The performance metrics of the models and datasets with a single attack vector are given in
Table 5. While the all models were generally effective in detecting all attack vectors, they performed poorly for #5. It was found that #2, #3, #4, #5 and #6 were detected with 99.81%, 98.04%, 99.48%, 81.42%, and 98.53% DR, respectively, using a CNN+RF model, and #1 was detected with a DR of 96.14% by CNN+LR. The CNN+RF model nearly obtained the best accuracy up to 99.83% except for #1. It closely followed by the CNN+LR up to 99.67%. The standard deviation values of the folds are generally close to each other, except for CNN, and are between ±0.12 and ±1.85. The results show that the proposed model can detect different attacks with high DR. It can also be seen that the detection in #5 is low. A possible reason for the lower performance of #5 could include differences in training data of the intrinsic property of zero overall theft.
The evaluation of our CNN-based model involves training on a hybrid dataset encompassing various attack types and subsequently testing it on different data comprising new users not present in the training set.
Table 6 illustrates the performance of models within this particular scenario. Notably, the CNN+LR classifier demonstrated the highest accuracy, DR, and F1-score. This classifier achieved 95.34% accuracy and 95.01% DR while maintaining a low FPR of only 4.32%. Promising results indicate the effectiveness of our model in detecting thefts from new users by relying on historical data. It shows that the general performance of the model is promising according to the metrics.
Figure 7 presents the ROC graphs presenting TPR against FPR for CNN-based models. The graphs demonstrate the relationship between the ability of models to detect positives and their corresponding false alarm rates. The CNN+LR model achieves an average value of 95.68%, marginally surpassing CNN+RF, which records an average AUC of 95.53%. These AUC values signify the adeptness of both models in correctly classifying instances involving malicious and honest consumers. CNN allows for the extraction of discriminative features from raw data, endowing these models with enhanced generalization capabilities. Furthermore, the CNN-RF model exhibits notable performance, nearing the top performance among the models evaluated. The competitive performance of the CNN+RF model positions it favorably among the hybrid models evaluated for classification efficiency with CNN+LR.
Through the application of appropriate classifying techniques, our model is robust against FDI attacks and non-malicious changes in consumption patterns and therefore acquires high DR and low false alarm (FA).
4.4. Comparision with Different Models
Some studies have compared their proposed model with those running on different datasets. It is clear that this is not a healthy comparison. Therefore, we preferred studies using the ISSDA dataset in our comparisons. Also, in some studies, the success of the model was evaluated based on a single attack vector. Since this does not provide a generalizable model, we evaluate our model according to hybrid dataset performance metrics.

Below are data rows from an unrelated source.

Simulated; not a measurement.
{"formula": "MnTi(BO3)2", "space_group": "R-3", "property": "refractive index and optical absorption", "method": {"name": "r²SCAN+U by independent particles, moved to HSE06's gap, without excitons, local fields, phonons or spin–orbit coupling", "program": "dft", "known_error": "We have no test on magnets, and in our tests on 54 other crystals with direct gaps over 1.2 eV, it missed the refractive index measured below the gap by 3% on average."}, "notes": ["In a magnet one shift for all transitions is crude, and those within an ion's own shell, which colour many such crystals, are missing.", "The onsets share the error of HSE06's gap. In our tests on 44 magnetic insulators of 3d metals, HSE06 missed the measured gap, mostly an edge of absorption, by 0.7 eV on average, and was usually too wide.", "The remaining notes are on the crystal's structure and ground state.", "In our tests on oxides of divalent Mn or Ni, the gap in r²SCAN with a U was mostly too narrow, by up to 1.8 eV.", "r²SCAN+U can choose the wrong magnetic order, or give one to a crystal that really has none."], "caution": "Some of these results are doubtful; see the notes after them.", "structure": {"cell": {"a": 4.715, "c": 14.923}, "sites": [["Mn", "3a", 0, 0, 0], ["Ti", "3b", 0, 0, 0.5], ["B", "6c", 0, 0, 0.2437], ["O", "18f", 0.027, 0.3044, 0.2444]], "relaxed_in": "r²SCAN+U (U = 1.7 eV on Mn and 1.4 eV on Ti)", "starting_structure": "a calculated one from the Open Quantum Materials Database"}, "values": {"refractive_index_at_long_wavelengths": 2.02, "electronic_permittivity": 4.09, "refractive_index_at_589_nm": 2.1, "refractive_index_at_589_nm_by_polarisation": {"across c": 2.12, "along c": 2.06}, "birefringence_at_long_wavelengths": 0.072, "birefringence_at_589_nm": 0.067, "abbe_number": 15, "onset_of_direct_absorption_at_1_per_μm_eV": 3.39, "onset_above_band_gap_eV": 0.03, "onset_of_direct_absorption_at_10_per_μm_eV": 3.51, "direct_absorption_at_589_nm_per_μm": 0, "efficiency_of_an_ideal_solar_cell_0.5_μm_thick_by_direct_absorption_percent": 1.7}, "ground_state": {"method": "r²SCAN+U", "program": "dft", "energy_above_hull_meV_per_atom": 4, "magnetic_order": "antiferromagnetic", "kind_of_order_is_decided_in_this_method": false}, "notes_on_the_results": {"notes": ["Every transition is moved up by 1.01 eV, which makes the least direct gap 3.38 eV, as in HSE06. That is also its band gap, to within 0.02 eV.", "The transition across r²SCAN+U's least direct gap is weak: its Kane energy 2|p|²/m is 0.07 eV, as a mean over polarisations (0.00 across c and 0.21 along c). That is summed over the 2 transitions within about 0.03 eV of the lowest. No transition at that point up to 3.0 eV higher has a mean Kane energy of 1 eV.", "Some polarisation reaches 1 per μm at 3.38 eV, and at 3.46 eV all of them do, a spread of 0.08 eV. By axis, it is first reached at 3.44 eV across c and 3.38 eV along c.", "Up to 10 eV, the mean ε₂, smoothed, has peaks of 4.6 at 3.7 eV, 3.7 at 5.1 eV, 3.1 at 5.8 eV and 4.2 at 9.0 eV.", "The order of its spins splits polarisations that the given structure makes alike, so the spread of the onsets is unsure, and the birefringence may owe something to that order.", "The remaining notes are on the crystal's structure and ground state.", "The magnetic order is undecided, since the lowest states are too close to rank with confidence.", "The gap depends on the order: in r²SCAN+U and on the same k-points, another state, with a net moment of 5.0 μB per formula unit, has a gap that is 0.14 eV narrower."]}, "run_times": {"this_property": ["HSE06 single point with band energies (20 atoms, 48 k-points, bands at 4 k-points, spin-polarised): 46 s on 16 vCPUs (AMD EPYC).", "r²SCAN+U single point with independent-particle optics, 2 runs (20 atoms, 256 k-points, spin-polarised): 32 s (1 k-point for the optics, 47 empty bands) and 49 min (68 empty bands) on 16 vCPUs (AMD EPYC).", "Together these used 13 vCPU-hours."]}}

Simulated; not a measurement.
{"formula": "LaFe2SiN", "space_group": "Cmcm", "property": "plasma frequency and Fermi velocity", "method": {"name": "r²SCAN", "program": "The DFT code and BoltzTraP2 26.3.1", "known_error": "In our tests on 28 metals, its plasma frequencies missed the measured ones by 13% in the median and were mostly too high, most of all in the magnets Fe and FeSn, at 1.7 and 2.6 times the measured."}, "notes": ["BoltzTraP2 interpolated the bands from 5832 irreducible k-points. The sums over the Fermi surface are at 300 K, without spin–orbit coupling. The plasma frequency is Drude's, unscreened. All electrons are taken to have one mean free path λ, which isn't calculated. Correlations that make electrons heavier are left out.", "These are the figures of the magnetic order that is given, and can change much with that order.", "The remaining notes are on the crystal's structure and ground state.", "r²SCAN can give a metal moments that are too large, or that the real one lacks, and can choose the wrong order."], "caution": "Some of these results are doubtful; see the notes after them.", "values": {"plasma_frequency_eV": 0.6, "rms_fermi_velocity_1e5_m_per_s": 2.05, "resistivity_times_mean_free_path_1e-16_ohm_m2": 312, "lowest_plasma_frequency_eV": 0.43, "highest_plasma_frequency_eV": 0.78, "resistivity_times_mean_free_path_along_best_axis_1e-16_ohm_m2": 205, "resistivity_times_mean_free_path_along_worst_axis_1e-16_ohm_m2": 490}, "structure": {"cell": {"a": 3.73, "b": 11.065, "c": 7.247}, "sites": [["La", "4c", 0, 0.4564, 0.25], ["Fe", "8f", 0, 0.1684, 0.0528], ["Si", "4c", 0, 0.7304, 0.25], ["N", "4a", 0, 0, 0]], "relaxed_in": "r²SCAN", "starting_structure": "a calculated one from the Alexandria database"}, "ground_state": {"method": "r²SCAN", "program": "dft", "energy_above_hull_meV_per_atom": 78, "magnetic_order": "antiferromagnetic"}, "notes_on_the_results": {"notes": ["The plasma frequency is 0.78 eV along a, 0.54 along c and 0.43 along b, with a root mean square of 0.60. On their own k-mesh, these sums have 0.050 states per eV and atom at the Fermi level.", "The resistivity times λ is 205 × 10⁻¹⁶ Ω m² along a, 369 along c and 490 along b, with a harmonic mean of 312.", "In this method it has few carriers, whose number rests on a slight overlap of the bands, so these figures are only rough.", "The remaining notes are on the crystal's structure and ground state.", "The ground state's bands, in r²SCAN, touch or overlap only slightly, and that functional can close a real gap."]}, "run_times": {"this_property": ["r²SCAN single point with band energies, 28 runs (20 atoms, 120 k-points, spin-polarised): from 25 s (bands at 60 k-points) to 76 s (bands at 449 k-points) on 16 vCPUs (AMD EPYC), summing to 27 min.", "BoltzTraP2, band interpolation and Boltzmann transport, 5 runs (20 atoms, 14 bands): from 3 s (60 irreducible k-points) to 28 s (2,169 irreducible k-points) on 4 vCPUs (AMD EPYC), summing to 46 s.", "BoltzTraP2, band interpolation and Boltzmann transport (20 atoms, 14 bands, 5,832 irreducible k-points): 3.6 min on 32 vCPUs (AMD EPYC).", "Together these used 9.3 vCPU-hours."]}}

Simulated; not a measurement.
{"formula": "Na2TlAgBr6", "space_group": "R3", "property": "orbital make-up of the electronic states", "method": {"name": "r²SCAN+rVV10, with Löwdin's projections of the states", "program": "our DFT code", "known_error": "In our tests on 61 crystals, our DFT code and VASP agreed within 0.05 eV on a centre and 1 point on a share nine times in ten, but another choice of orbitals often changes a share by 10 to 60% of itself, and typically moves a centre by 0.1 eV, or by 0.3 for an early metal's d and 0.7 for a metal's p."}, "notes": ["Our DFT code projects the states on free atoms' orbitals, made orthogonal by Löwdin's method, and our own script averages over energy, so counts and shares are approximate.", "A shell's centre is the mean energy of the middle 80% of its filled states, over all its element's atoms, and its marks are the means around their 10% and 90% points. Its count includes its share of the bonds, so a formally empty shell has one too.", "Energies are from the valence-band top, and states are counted down to −12 eV, or −17 for Tl 6s, Tl 6p and Br 4p. A shell may have gaps between its marks, so its centre is a mean and needn't be a level. Weight in a distant band can pull a mark far out, and the centre too.", "The shares of the highest filled and the lowest empty state are means over any states that are degenerate with them. Those within 0.3 eV can differ, since a flatter band nearby can outweigh that state.", "The rest of the states lies in shells that aren't named, such as most elements' outer s, or in no orbital, as between the atoms. Most metals' empty p shells aren't projected on, so their neighbours' counts and shares take in part of that weight.", "These states are calculated without spin–orbit coupling, which would split Br 4p and Tl 6p.", "The remaining notes are on the crystal's structure and ground state.", "r²SCAN+rVV10 puts Cu's and Ag's filled d levels too high, so such a compound's gap is typically 1 to 2 eV too narrow, and can close."], "values": {"filled_shells": {"Tl 6s": {"electrons_per_atom": 1.2, "centre_eV": -5.99, "lower_mark_eV": -10.1, "upper_mark_eV": -3.8}, "Tl 6p": {"electrons_per_atom": 1.4, "centre_eV": null, "lower_mark_eV": null, "upper_mark_eV": -1.8}, "Ag 4d": {"electrons_per_atom": 9.9, "centre_eV": -2.23, "lower_mark_eV": -3.3, "upper_mark_eV": -0.5}, "Br 4p": {"electrons_per_atom": 5.5, "centre_eV": -1.89, "lower_mark_eV": -3.6, "upper_mark_eV": -0.7}}, "shares_within_0.3_eV_of_the_valence_band_top_percent": {"Br 4p": 64, "Ag 4d": 33, "Tl 6p": 1, "the rest": 2}, "shares_within_0.3_eV_of_the_conduction_band_bottom_percent": {"Br 4p": 50, "Tl 6s": 33, "Ag 4d": 1, "the rest": 16}, "shares_of_the_highest_filled_state_percent": {"Br 4p": 66, "Ag 4d": 33, "the rest": 2}, "shares_of_the_lowest_empty_state_percent": {"Br 4p": 45, "Tl 6s": 31, "the rest": 23}}, "structure": {"cell": {"a": 7.198, "c": 19.263}, "sites": [["Na", "3a", 0, 0, 0], ["Na", "3a", 0, 0, 0.4949], ["Tl", "3a", 0, 0, 0.6904], ["Ag", "3a", 0, 0, 0.1958], ["Br", "9b", 0.0348, 0.6841, 0.2667], ["Br", "9b", 0.04, 0.3408, 0.7681]], "relaxed_in": "r²SCAN+rVV10", "starting_structure": "a calculated one from the Alexandria database"}, "ground_state": {"method": "r²SCAN+rVV10", "program": "our DFT code", "energy_above_hull_meV_per_atom": 13, "magnetic_order": "none"}, "notes_on_the_results": {"notes": ["Part of Tl 6p lies far down, among the s bands, which pull its lower mark down to −14.3 eV, and can pull its centre too, which comes out at −6.36 eV, so neither is given as a value."]}, "run_times": {"this_property": ["Our DFT code, r²SCAN+rVV10 single point with density of states (10 atoms, 5×5×5 k-mesh, 10×10×10 k-mesh for the density of states): 36 s on 16 vCPUs (Intel Xeon)."]}}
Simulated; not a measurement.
{"formula": "V2CP", "space_group": "P6_3/mmc", "property": "Bader charges", "method": {"name": "r²SCAN, with Bader's analysis of the density", "program": "our DFT code", "known_error": "In our tests on over 100 crystals, our DFT code's and VASP's mean charges of an element differed by 0.01 e in the median, and by about 0.3 e at most, in perchlorates, where our DFT code's match a calculation with all the electrons."}, "notes": ["A Bader charge is not an oxidation state: in a salt it's usually smaller, and in an alloy it also counts how the atoms share the space.", "Our own script averages the atoms' charges, and gives any maximum of the density on a bond between two like atoms of a non-metal or metalloid to those atoms.", "Electrons between the atoms, as in an electride, count as an atom's unless the density has a maximum there."], "structure": {"cell": {"a": 3.068, "c": 10.817}, "sites": [["V", "4f", "1/3", "2/3", 0.5984], ["C", "2a", 0, 0, 0], ["P", "2c", "1/3", "2/3", 0.25]], "relaxed_in": "r²SCAN", "starting_structure": "a calculated one from the Materials Project"}, "values": {"mean_charges_e": {"V": 1.39, "C": -1.71, "P": -1.07}, "mean_basin_volumes_Å3": {"V": 8.2, "C": 10.9, "P": 16.6}}, "ground_state": {"method": "r²SCAN", "program": "our DFT code", "energy_above_hull_meV_per_atom": 0, "magnetic_order": "none"}, "run_times": {"this_property": ["Our DFT code, r²SCAN single point with Bader charges (8 atoms, 1,280 k-points): 12 s on 4 vCPUs (AMD EPYC)."]}}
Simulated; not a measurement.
{"formula": "Ta3Br7", "space_group": "Cmce", "property": "electric field gradients and quadrupole couplings", "method": {"name": "r²SCAN+rVV10", "program": "dft", "known_error": "In our tests on 74 crystals, 83 quadrupole couplings of various elements lay typically 10% from the measured ones, and within 25% four times in five, though small ones can be far off."}, "notes": ["The gradients are for atoms at rest. Vzz is the tensor's principal value of largest size. A coupling is the size of eQVzz/h, for the isotope's tabulated quadrupole moment Q (Stone, IAEA, INDC(NDS)-0833, 2021). A site's number counts its element's sites in the structure's order.", "Spin–orbit coupling is left out, which can move the gradients at and beside Ta. In our tests it moved some heavy elements' by next to nothing, and Bi's in Bi₂Se₃ by over half.", "The remaining notes are on the crystal's structure and ground state.", "The gap of a halide in r²SCAN+rVV10 is typically 25 to 35% too narrow, by our tests."], "caution": "Some of these results are doubtful; see the notes after them.", "structure": {"cell": {"a": 14.099, "b": 13.248, "c": 11.591}, "sites": [["Ta", "8f", 0, 0.1251, 0.0885], ["Ta", "16g", 0.1046, 0.0581, 0.8923], ["Br", "8d", 0.2558, 0, 0], ["Br", "8e", 0.25, 0.3572, 0.25], ["Br", "8f", 0, 0.1419, 0.7308], ["Br", "16g", 0.1247, 0.0948, 0.2472], ["Br", "16g", 0.1253, 0.2362, 0.9868]], "relaxed_in": "r²SCAN+rVV10", "starting_structure": "a measured one from the Crystallography Open Database"}, "values": {"sites": {"Ta1": {"Vzz_1e21_V_per_m2": 12.3, "asymmetry": 0.03, "isotope": "181Ta", "quadrupole_coupling_size_MHz": 942, "highest_NQR_line_MHz": 202}, "Ta2": {"Vzz_1e21_V_per_m2": -11.5, "asymmetry": 0.24, "isotope": "181Ta", "quadrupole_coupling_size_MHz": 880, "highest_NQR_line_MHz": 187}, "Br1": {"Vzz_1e21_V_per_m2": -21.7, "asymmetry": 0.84, "Vzz_axis": "at 89° to its shortest bond (to Ta)", "isotope": "79Br", "quadrupole_coupling_size_MHz": 162, "highest_NQR_line_MHz": 90.0}, "Br2": {"Vzz_1e21_V_per_m2": 30.6, "asymmetry": 0.54, "Vzz_axis": "at 23° to its shortest bond (to Ta)", "isotope": "79Br", "quadrupole_coupling_size_MHz": 229, "highest_NQR_line_MHz": 120}, "Br3": {"Vzz_1e21_V_per_m2": 21.4, "asymmetry": 0.93, "Vzz_axis": "at 34° to its shortest bond (to Ta)", "isotope": "79Br", "quadrupole_coupling_size_MHz": 160, "highest_NQR_line_MHz": 90.9}, "Br4": {"Vzz_1e21_V_per_m2": -24.0, "asymmetry": 0.67, "Vzz_axis": "at 89° to its shortest bond (to Ta)", "isotope": "79Br", "quadrupole_coupling_size_MHz": 179, "highest_NQR_line_MHz": 95.9}, "Br5": {"Vzz_1e21_V_per_m2": -24.0, "asymmetry": 0.68, "Vzz_axis": "at 89° to its shortest bond (to Ta)", "isotope": "79Br", "quadrupole_coupling_size_MHz": 179, "highest_NQR_line_MHz": 96.2}}}, "ground_state": {"method": "r²SCAN+rVV10", "program": "dft", "energy_above_hull_meV_per_atom": 0, "magnetic_order": "none"}, "notes_on_the_results": {"notes": ["By Löwdin's projections, Br2's p orbital along the axis of Vzz holds 1.67 electrons, and the two across it 1.91 each on average; Br4's p orbital along the axis of Vzz holds 1.88 electrons, and the two across it 1.67 each on average; Br5's p orbital along the axis of Vzz holds 1.88 electrons, and the two across it 1.68 each on average. These counts move charge from anions to cations, so they compare only between sites with like neighbours, and to about 0.03 electron. In our tests such counts followed large changes of a gradient, but not always those of about 10%.", "Where the asymmetry is near 1, Vzz's sign and axis say little."]}, "run_times": {"this_property": ["r²SCAN+rVV10 single point with electric field gradients (40 atoms, 36 k-points): 26 s on 16 vCPUs (AMD EPYC).", "r²SCAN+rVV10 single point (40 atoms, 36 k-points): 49 s on 16 vCPUs (AMD EPYC).", "Together these used 20 vCPU-minutes."]}}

We make comparisons based on the most commonly used performance metrics in the literature, which are shown in
Table 7 with their percentages. Our CNN-based hybrid model achieved the highest performance in accuracy, AUC, F1-score, and DR metrics. Since our FPR metric is relatively high, our HD value is slightly lower than MP-ANN [
27]. When (-) is used, it means there is no information about that metric in the related article.